Bad Frankenhausen, Panorama Museum; Klagenfurt, Städtische Galerie Klagenfurt; Kracow, International Cultural Center and Ljubljana, Fine Art Gallery Cankarjev Dom, Egon Schiele, November 1996-June 1997, no. 67.
New York, Neue Galerie, Egon Schiele: The Ronald S. Lauder and Serge Sabarsky Collections, October 2005-February 2006, p. 417, no. D118 (illustrated in color, p. 284).

Lot Essay

This overtly erotic drawing represents the more sensual, fleshy, and volumetric nudes that appear in Schiele's drawings and watercolors from 1914. The artist continued the line of inventive poses that he had explored the previous year, but his rendering of the female body, which had hitherto been graphically flat on the page, now gave way to figures that appear to occupy actual space. The contortions of her legs in the present drawing nevertheless preserve an element of spatial ambiguity. Discussing similar works on paper from 1914, Jane Kallir has written:

"Schiele's drawing style suggests an underlying structure of muscle and bone...[his] growing concern with plasticity eventually generates a more organic, fluid line. There are hints of almost conventional realism in the simplification of line and in the integration of contour and volume. As a result, skewed perspective--always an influence on the poses--now assumes a more disturbing character" (in cat. rais. op. cit, p. 527).
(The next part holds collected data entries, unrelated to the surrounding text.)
NbCr2 on β-Ga2O3(001) / ML-r2SCAN with HSE06 band edges (remark: this method failed a lab check) / electron barrier: 0.15 eV
Ti2AlC on diamond(111) / ML-r2SCAN with HSE06 band edges (remark: this method failed a lab check) / electron barrier: 4.41 eV
VIr on AlSb(001) / ML-r2SCAN with HSE06 band edges (remark: this method failed a lab check) / electron barrier: 1.05 eV
TaC on N-terminated diamond(001) / ML-r2SCAN with HSE06 band edges (remark: this method failed a lab check) / electron barrier: 3.22 eV
Ni3Sn4 on c-BN(001) / ML-r2SCAN with HSE06 band edges (remark: this method failed a lab check) / electron barrier: 3.33 eV
Mo3P on ZnO(000-1) / ML-r2SCAN with HSE06 band edges (remark: this method failed a lab check) / electron barrier: 0.02 eV
LaZn5 on SiGe(110) / ML-r2SCAN with HSE06 band edges (remark: this method failed a lab check) / electron barrier: 0.64 eV
TiSe on InGaP2(001) / ML-r2SCAN with HSE06 band edges (remark: this method failed a lab check) / electron barrier: 0.92 eV
ScPd2Ga on Si(001) / ML-r2SCAN with HSE06 band edges (remark: this method failed a lab check) / electron barrier: 0.34 eV
LaC2 on Ge(110) / ML-r2SCAN with HSE06 band edges (remark: this method failed a lab check) / electron barrier: 0.52 eV
YSe on InP(110) / ML-r2SCAN with HSE06 band edges (remark: this method failed a lab check) / electron barrier: 0.30 eV
PdPb2 on InP(001) / ML-r2SCAN with HSE06 band edges (remark: this method failed a lab check) / electron barrier: 0.46 eV
PtGa2 on Si(111) / ML-r2SCAN with HSE06 band edges (remark: this method failed a lab check) / electron barrier: 0.75 eV
AuSb2 on Si(001) / ML-r2SCAN with HSE06 band edges (remark: this method failed a lab check) / electron barrier: 0.58 eV
VSi2 on ZnO(000-1) / ML-r2SCAN with HSE06 band edges (remark: this method failed a lab check) / electron barrier: -0.07 eV
Mo3Si on 6H-SiC(0001) / ML-r2SCAN with HSE06 band edges (remark: this method failed a lab check) / electron barrier: 0.94 eV
NbIr3 on InAlAs2(110) / ML-r2SCAN with HSE06 band edges (remark: this method failed a lab check) / electron barrier: 0.49 eV
ErSi on AlGaN2(000-1) / ML-r2SCAN with HSE06 band edges (remark: this method failed a lab check; 4f levels left out) / electron barrier: 1.81 eV
ErSi on F-terminated diamond(001) / ML-r2SCAN with HSE06 band edges (remark: this method failed a lab check; 4f levels left out) / electron barrier: 0.43 eV
HfGa3 on Si(001) / ML-r2SCAN with HSE06 band edges (remark: this method failed a lab check) / electron barrier: 0.32 eV
Pd2Ge on ZnTe(110) / ML-r2SCAN with HSE06 band edges (remark: this method failed a lab check) / electron barrier: 1.18 eV
Au2Bi on Si(111) / ML-r2SCAN with HSE06 band edges (remark: this method failed a lab check) / electron barrier: 0.72 eV
Mg on c-BN(001) / ML-r2SCAN with HSE06 band edges (remark: this method failed a lab check) / electron barrier: 3.11 eV
ScAs on 4H-SiC(000-1) / ML-r2SCAN with HSE06 band edges (remark: this method failed a lab check) / electron barrier: 2.25 eV
LaSi on InGaAs2(001) / ML-r2SCAN with HSE06 band edges (remark: this method failed a lab check) / electron barrier: -0.38 eV
ScRu on AlP(001) / ML-r2SCAN with HSE06 band edges (remark: this method failed a lab check) / electron barrier: 0.41 eV
TaSi2 on α-Ga2O3(0001) / ML-r2SCAN with HSE06 band edges (remark: this method failed a lab check) / electron barrier: 0.58 eV
PtGe on AlGaSb2(001) / ML-r2SCAN with HSE06 band edges (remark: this method failed a lab check) / electron barrier: 0.49 eV
MgEr on diamond(110) / ML-r2SCAN with HSE06 band edges (remark: this method failed a lab check; 4f levels left out) / electron barrier: 4.36 eV
YIr2 on c-BN(110) / ML-r2SCAN with HSE06 band edges (remark: this method failed a lab check) / electron barrier: 2.45 eV
ZrCu5 on Si(001), with Au segregation / ML-r2SCAN with HSE06 band edges (remark: this method failed a lab check) / electron barrier: 0.35 eV
YNi3 on AlGaN2(10-10) / ML-r2SCAN with HSE06 band edges (remark: this method failed a lab check) / electron barrier: 2.11 eV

The feathery crosshatching and energetically coiled lines of the present drawing reflect the impact of Schiele's involvement with printmaking on his draftsmanship. Schiele began making prints in February of 1914, but abandoned the project six months later. The resulting etchings and contemporaneous drawings display what Kallir has called "stitchlike cross-hatching" and she noted that "It is impossible to determine whether the technique simply carried over into the etching media or rather evolved from it" (in ibid., p. 520). Similarly expressive marks also appear in the woodcuts of German expressionist artists such as E.L. Kirchner, Erich Heckel and Karl Schmidt-Rottluff as of 1913. Schiele continued to use this technique until he was drafted into the Austrian army in 1915.

The model's direct gaze and provocative position in the present work suggest that Schiele openly invested his drawings with the informal poses and blatant sexual display found in popular erotica. Whereas his models from 1910 are completely nude, Schiele furnishes this female figure with stockings, a pattered robe, and a coquettish choker, transforming the timeless nude into a partially naked modern woman.